Seymour and Winston line up against Te Tiriti, but are they missing the point? / A.J. Hendry
This week the conversation around honouring Te Tiriti heated up with David Seymour and Winston Peters both hitting out against Te Tiriti based polices. But, is their rhetoric missing the point?
This year there has been a lot of kōrero about co-governance, Te Tiriti, and what it really means to honour our foundational document and agreement.
The conversation has continued to intensify this week with David Seymour announcing that a referendum on Te Tiriti would be a bottom line for any Government (read National) he partnered with.
Winston Peter's, looking to cut through the political fog and get his voice above the noise, called any policy that saw the Crown seek to honour Te Tiriti by sharing power with Māori, racist and anti-democratic.
When I hear such rhetoric it concerns me that the focus of this conversation is being misdirected in an unhelpful direction.
One of the key points that Winston and Seymour continually make, is co-governance and policies thst seek to address inequalities for Māori are race-based policies and are undemocratic.
However, the point that is be obscured here is that this isn't about race, but about our Treaty. It's about the fact that this Treaty was broken, and as a result severe harm as been done to one party, through the benefit of another.

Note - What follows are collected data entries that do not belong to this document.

Simulation summary

Compound, Space group, System, Method, Remark, Result
Hf2Zr2NbN5, C2, -, HSE06, -, density of states within about 0.4 eV of the Fermi energy 0.296 states/eV per atom
Cd2Zn2S3Se, Fmm2, "Cl substituting for S (site 2 of 2), 1 in 12", LDA, -, calculated maximum gap around the Fermi energy 0.839 eV; calculated gap between the highest occupied and lowest unoccupied levels 0.000 eV
(111)-oriented Ti6Sn2O surface, Fm-3m, t_film = 19.1 Å, BEEF-vdW, -, density of states within about 0.2 eV of the Fermi energy 1.316 states/eV per atom
YScGa, P4/nmm, "(100) surface, 8.5 Å film", HSE06, -, electron work function 2.80 eV
Sr3NbTi2O9, P-3m1, -, LDA, -, density of states within about 0.4 eV of the Fermi energy 0.188 states/eV per atom
SiO2, P1, "neutral Si vacancy (site 3 of 3), 48-atom cell, O-rich", r2SCAN, doubtful: two programs disagree under PBEsol, formation energy E_f 3.69 eV
(001)-oriented FeCo5Ga6 surface, Immm, t_film = 12.0 Å, PBEsol, -, E_surf 1.89 J/m2
Ta5Ti2C7, R-3m, -, PBEsol, -, density of states within about 0.4 eV of the Fermi energy 0.298 states/eV per atom; GH 217.1 GPa; Hill Young's modulus EH 530.9 GPa; elastic stiffness c11 597.0 GPa; elastic stiffness c12 167.9 GPa; elastic stiffness c13 196.5 GPa
In4Al4As5Sb3, Cm, "Si_Al (site 1 of 4), 25% Si substitution", HSE06, -, calculated gap between the highest occupied and lowest unoccupied levels 0.000 eV
Nb4Sn3, I4/mmm, "neutral V_Sn (14-fold site), 35-atom supercell", HISS, -, density of states within about 0.4 eV of the Fermi energy 0.478 states/eV per atom
Y2Pd3RhGe4, P-4m2, -, PBEsol, -, density of states within about 0.4 eV of the Fermi energy 0.480 states/eV per atom
Ti2Ru3Ga, P4/mmm, -, vdW-DF-C09, doubtful: it includes the strain energy of another functional's geometry, formation enthalpy -0.67 eV/atom
In3Sn, P4/mmm, "neutral V_Sn, 32-atom supercell", LDA, doubtful, density of states within about 0.4 eV of the Fermi energy 0.464 states/eV per atom
(10-10)-oriented Mg5Cu surface, P-62m, t_film = 9.2 Å, EAM (force field), -, E_surf 0.49 J/m2
KLi2Sb, -, "(010) film, about 14 Å thick (on the ordered crystal's own axes)", HSE06, -, calculated electronic band gap 1.60 eV
IrIn3, P42/mnm, "Ge_In (8-fold site), on 1 of 24 sublattice sites", r²SCAN+SOC, -, density of states within about 0.4 eV of the Fermi energy 0.319 states/eV per atom
(110)-oriented Hf4ZrCo5 surface, P4/mmm, t_film = 8.8 Å, HSE06, doubtful, electron work function 4.08 eV
RbK2P, Fm-3m, "Bi_P, on 1 of 8 sublattice sites", r²SCAN+D3(BJ), -, calculated maximum gap around the Fermi energy 1.524 eV; calculated gap between the highest occupied and lowest unoccupied levels 1.524 eV
MgLa2Al, P4/mmm, -, HSE06, -, density of states within about 0.4 eV of the Fermi energy 0.627 states/eV per atom
Sc4RuZnGa2, R-3m, "Au_Ru, on 1 of 4 sublattice sites", r²SCAN+D3(BJ)-ATM, -, density of states within about 0.4 eV of the Fermi energy 0.449 states/eV per atom
SrNiCu2, R3m, "neutral C_i, 32-atom simulation cell, with respect to the elemental phases", r2SCAN, -, formation energy E_f 1.57 eV
(10-10)-oriented Hf2AlB6 surface, P6/mmm, t_film = 4.6 Å, HSE06, -, density of states within about 0.2 eV of the Fermi energy 0.323 states/eV per atom
TiGe2, P6222, -, rVV10, doubtful: it includes the strain energy of another functional's geometry, formation enthalpy -0.28 eV/atom
HgZn3S4, P3m1, "(11-20) surface, 9.6 Å film", EV93, -, EA 3.51 eV
Sc2CoSiGe, C2/m, -, LDA, -, density of states within about 0.2 eV of the Fermi energy 0.648 states/eV per atom
Ba4Bi2O, P21/m, -, SOGGA, -, calculated maximum gap around the Fermi energy 0.388 eV; calculated gap between the highest occupied and lowest unoccupied levels 0.388 eV
(100)-oriented Pb4S3Se surface, Pmmn, t_film = 8.4 Å, WC, -, EA 3.22 eV
Ta5WC6, C2/m, "Si_C (next to 4 Ta and 2 W), on 1 of 18 sublattice sites", HSE06, doubtful: it includes the strain energy of another functional's geometry, substitution energy E_sub 3.34 eV
(100)-oriented NiHfAs2 surface, P4/nmm, t_film = 5.7 Å, r2SCAN, -, mean nearest-neighbour distance 2.497 angstrom; film thickness t from the outermost nuclear positions 4.416 angstrom; minimum atomic pair distance r_min 2.271 angstrom
SiP2, -, freestanding sheet, r²SCAN+D3(BJ), -, ionization potential (IP) 5.98 eV
(100)-oriented Ga5P2AsSb2 surface, Imm2, t_film = 8.1 Å, HISS, -, calculated Eg^dir 1.439 eV
(100)-oriented LaRh2Si2N surface, I4/mmm, t_film = 8.0 Å, r²SCAN+SOC, -, electron work function 3.97 eV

This is not about granting any special privileges based on race, it is about the Crown upholding their obligations and responsibilities to Tangata Whenua under the agreement between our peoples within our founding document. And it is about making right, the wrongs the Crown (acting on behalf of Pākehā) have done.

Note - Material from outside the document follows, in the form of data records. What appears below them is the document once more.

According to r²SCAN, polar orthorhombic (Pca21) ZrO2 with Ca on 3.12% of the cation sites and compensating vacancies on 1.56% of the O sites (stress-free, one quasi-random Zr31CaO63 cell, uniform polarization reversal through the tetragonal structure) (remark: the same calculation in r2SCAN+rVV10 missed its lab check; real films switch at far lower fields) has an ideal coercive field from the steepest point of the switching energy profile, forward of 7.7 MV/cm and a backward-switching intrinsic E$_{c}$, from the steepest gradient of the energy–polarization path of 5.8 MV/cm.

According to r2SCAN+rVV10, the reaction B-C + NH3 → B-NH2 + H-C of one molecule with one B-C bond in a-SiBCN containing 8 at.% H (Si$_{28}$B$_{24}$N$_{54}$C$_{8}$H$_{10}$ cell) (at one 1.64 Å bond picked for a low transition state and for a low product, with the attacked B bonded to 1 N and 2 C, and the leaving C to 2 B and 2 Si at angles of 91°, 117° and 121° to the bond) (remark: this method missed its lab check on reaction energies; the glass is a bond-switching model; this glass's gap and easiest reactions may be those of defects) has a Gibbs energy of reaction Δ$_{r}$G (25 °C, all partial pressures 1 bar) of -1.47 eV, a Gibbs energy of reaction Δ$_{r}$G (400 °C, all partial pressures 1 bar) of -0.81 eV and a Gibbs energy of reaction Δ$_{r}$G (900 °C, all partial pressures 1 bar) of 0.02 eV.

According to r2SCAN-D4/SMD//B3LYP-D4, HF-mediated Ga–P bond scission in the GaP model cluster Ga(OH)$_{2}$(H$_{2}$O)-PH$_{2}$ in water (explicit solvation by 2 further H2O, 1 mol dm⁻³ etchant, mechanism in which the metal first coordinates the new ligand) (remark: this method missed its lab check; includes the metal's uptake of water; the metal may hold too few waters) has a ΔG$_{RC}$ relative to isolated reactants (T = 25 °C) of -20.7 kJ mol⁻¹, a Gibbs energy of the first transition state relative to the separated reactants (Ga-F forms, Ga-O breaks and 2 H transfers, 25 °C) of 13.5 kJ/mol, a relative free energy ΔG of IM1 at 25 °C (bond still intact, new ligand other than water at the metal centre, separated reactants taken as zero) of -33.9 kJ mol⁻¹, a ΔG of TS2 vs. separated reactants (H transfer, 25 °C) of 20.0 kJ mol⁻¹, a ΔG of the second intermediate vs. separated reactants (bond intact, new ligand other than H2O on the metal, 25 °C) of -19.1 kJ mol⁻¹ and a Gibbs energy ΔG of the post-reactive complex relative to the reactants at infinite separation (25 °C) of -32.9 kJ mol⁻¹.

At the HSE06//r2SCAN+rVV10 level, the surface of amorphous HfO$_{2}$, initially clean, on which O atoms at an areal density of 5.0 nm⁻² have each been replaced with 2 F (periodic surface cell, 1.20 nm² in area) (remark: a rebuilt layer, which a real surface needn't reach; one patch of a glass that a learned potential made) shows a highest occupied state of the slab's upper half relative to the vacuum level of -8.53 eV and a lowest unoccupied eigenvalue of the upper half of the slab, aligned to the vacuum level of -2.99 eV.

According to PBEsol ΔSCF on r2SCAN+rVV10 geometries, a Hf atom (bonded to 3 N and C, and to Ru and Al of the surface) of intact adsorbed HfCp(NMe2)3 on clean RuAl(110) slab (1.00 nm⁻² coverage) (remark: not checked against measurements; partly dissociated, with a bond stretched by over 18%; at best metastable, as a reacted form is lower; less sure for a transition metal in a compound) has a core-level Hf 4f7/2 binding-energy shift (relative to Hf bonded to 3 N and 5 C in gaseous HfCp(NMe2)3, after adding the adsorbate-free surface's work function) of -0.65 eV.

According to B2GP-PLYP-D3(BJ)//ωB97X-D3(BJ), the gas-phase ion-pair formation e⁻ + Ni(CO)(CNMe) → Ni(CO)⁺ + CNMe⁻ (as loosely held pieces) + e⁻ (CNMe: methyl isocyanide) (remark: not checked against measurements; the double hybrid and the other functionals disagree) has a thermochemical threshold E$_{th}$(0 K) of 11.11 eV.

According to r²SCAN, a Zn atom (bonded to 4 O; 3.04 Å from the defect) at interstitial H (charge -1; as a hydroxyl; nearest metals Ga at 2.4 Å, In at 2.6 Å, In at 2.8 Å, Ga at 2.8 Å and In at 2.8 Å) in low-density amorphous structure of InGaZnO$_{4}$ at 5.53 grams per cubic centimetre (remark: not checked against measurements; a learned potential made the glass; the structure isn't a minimum in HSE06; metals trap two of the electrons, and in HSE06 such forms are almost never as stable as charge +1; includes a lasting rearrangement of the glass; without the cell's charged background, about 0.2 eV higher per unit of positive charge; with the core hole its sign may differ) has an initial-state zinc 1s core-electron binding energy minus its mean value in the film without defects of -0.11 eV and a defect-induced initial-state shift in the Zn 1s binding energy of the same atom of -0.10 eV.

According to RPA@PBEsol//r2SCAN+rVV10, HF on an a-Si$_{3}$N$_{4}$ slab with 4.3 F and 4.3 NH groups per nm² (molecularly adsorbed at 0.86 per nm²) (remark: not checked against measurements; one small patch, and a learned potential made the glass; the surface is metastable, as it has a lower form) has an adsorption energy, negative when adsorption is favourable of -0.44 eV.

We forget too easily that our ancestors signed a Treaty which granted both the Crown and Tangata Whenua certain privileges and responsibilities. Tino Rangatiratanga, self-determination, is not a privilege granted to Māori by the Crown, but theirs by right.

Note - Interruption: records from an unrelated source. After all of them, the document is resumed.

Calculated properties

- gas-phase oxidative addition MoCp(CO)(NO) + NH3 → MoH(NH2)Cp(CO)(NO): ωB97M-V//ωB97X-D3(BJ) (ωB97X-V for some structures) (remark: this method missed its lab check on transition metals' reaction enthalpies) reaction enthalpy at 298 K -46.1 kJ/mol, Gibbs energy of reaction at 100 °C and 1 bar 11.6 kJ/mol, Gibbs energy of reaction at 200 °C and 1 bar 26.9 kJ/mol, Gibbs energy of reaction at 300 °C and 1 bar 42.1 kJ/mol, Gibbs energy of reaction at 400 °C and 1 bar 57.0 kJ/mol
- V_O–F complex near the a-SiO2/a-InGaZnO4 interface, model 2, within non-crystalline InGaZnO4, 3.4 Å from interface no. 2: DFT-r2SCAN (remark: one site in one model; not checked against measurements) binding energy (positive if bound) relative to a free F atom (charge +1 before and after) 5.97 eV, binding energy (positive if bound) relative to a free F atom (Fermi level at the CBM of amorphous InGaZnO4) 5.70 eV
- reaction C2H2* → 2 CH* on N-terminated ε-TaN(10-11): RPBE//rev-vdW-DF2 (remark: a much lower path may exist) activation barrier from the adsorbed reactant 2.25 eV, energy of the transition state relative to the gas-phase reactant -0.67 eV
- LaRh2B2C (I4/mmm), r2SCAN structure: DFT-r2SCAN product ρλ of resistivity and mean free path (constant mean free path, along a) 12.6 ×10⁻¹⁶ Ω m², product ρλ of resistivity and mean free path (constant mean free path, along c) 20.8 ×10⁻¹⁶ Ω m², product ρλ of resistivity and mean free path (constant mean free path, from the conductivity's mean over directions) 14.5 ×10⁻¹⁶ Ω m²
- ordinary Si–Si bond with additional Cl in the vicinity of the interface of SiO2 with (001) silicon (model 2), 1.9 angstroms inside the silicon from interface 1: TASK (remark: one site in one model; the passivant doesn't stay bonded at the defect; the defect moves or rebonds away from this site; includes a wider rearrangement of the stack; the same calculation in HSE06 missed its lab check) transition level above valence band of Si (+1/-1) 0.26 eV
- the reaction CH3CH2CH2* → CH3CH2CH* + H* on Mo(321): harmonic transition-state theory on r2SCAN+rVV10//rev-vdW-DF2 (remark: the same calculation in rev-vdW-DF2 missed its lab check on barriers) log10 of the forward rate constant in s⁻¹ (200 °C) 6.6, log10 of the forward rate constant in s⁻¹ (300 °C) 7.7, log10 of the forward rate constant in s⁻¹ (400 °C) 8.4, log10 of the backward rate constant in s⁻¹ (300 °C, per site at unit coverages) 5.1
- InGaZnO4 (amorphous, low density, 5.24 g/cm³), In atom (neighbours O at 2.01, 2.02, 2.11 and 2.12 Å; nearest metal Ga at 3.24 Å; 2.64 Å from the defect) at interstitial H (charge +1; as a hydroxyl; nearest metals Zn at 2.4 Å, In at 2.6 Å, In at 2.9 Å, In at 3.1 Å and Ga at 3.2 Å): LAK ΔSCF on r2SCAN geometries (remark: not checked against measurements; a learned potential made the glass; without the cell's charged background, about 0.2 eV higher per unit of positive charge) core-level In 3d binding-energy shift (relative to its element's mean in the defect-free film) 0.67 eV
- CH3C(NH)NH2 on the Al/Co-terminated (110) surface of CoAl: optB88-vdW//rev-vdW-DF2 (remark: the same calculation in rev-vdW-DF2 missed its lab check) adsorption energy (negative if bound) -1.71 eV, formation energy (against CH4(g), NH3(g) and H2(g)) 1.05 eV
- NiAl (No. 221), step along [010] on the Al-terminated (100) surface, 1 ML step without reconstruction, from vicinal (501) (w_terrace = 14.3 Å), 2nd most stable step-edge termination at mid-range μ in PBEsol, CN_min = 6 (Al), ΔN_Al = +0.5 per period referenced to bulk and terraces: DFT-PBEsol (remark: may include a rearrangement that the flat terrace's cell can't make) lowering of the step energy by relaxation (per period) 169 meV
- bilayer 3R-MoSe2 with stacking sequence AbA-BcB from bottom to top, εxx = εyy = -4%, atomic planes listed from the bottom, A/B/C for anions and a/b/c for cations: DFT (LDA) (remark: not checked against measurements) valence band maximum relative to the vacuum above -5.412 eV, conduction band minimum relative to the vacuum above -4.314 eV
- gaseous GeCl3(NEt2), name: trichloro(diethylamino)germane: ωB97X-D3(BJ) zero-point energy 3.951 eV
- OH⁻ attack on the germanium model cluster GeH(GeH3)(OH)-H in water with cleavage of the Ge–H bond, with 3 extra explicit water molecules and 1 M etchant, via an associative route: ωB97M-V/C-PCM//B3LYP-D4 (remark: this method missed its lab check) Gibbs energy of the product complex relative to the separated reactants (25 °C) 0.9 kJ/mol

When we start talking about getting rid of Te Tiriti, I get concerned.
As Pākehā the legal right for myself and my whānau to live within this land derives from Te Tiriti.
As a result I am committed to continued kōrero around how we as pākehā can uphold our responsibilities under the Treaty in order to continue benefiting from the privileges we've recieved through being welcomed into this land by tangata whenua.
The reality is that tangata tiriti have not upheld our responsibilities. Thus we have an obligation to take certain actions in order to make right the wrong that has been done as a result of our betrayal.
Undermining and devaluing our founding document is not one of those actions.
Any suggestion of revoking Te Tiriti should concern all of us, especially pākehā.
Because without it, we have no legal right to call this place home.
Great piece and yes, I think you are correct to be concerned. However, I struggle with calling all Pākehā and Tau Iwi of Aotearoa tangata Tiriti. For me, to be tangata Tiriti is to be one who acknowledges that the place of Pākehā in Aotearoa is through Te Tiriti and to be one who is actively trying to see Te Tiriti and its principles permeate all levels of society. A person who is tangata Tiriti actively seeks to see Māori, as tangata whenua, restored to their true position as the first peoples of Aotearoa and for true partnership to occur. Anything other than that is a continued perpetuation of the subjugation of Māori and the continued colonisation of Aotearoa.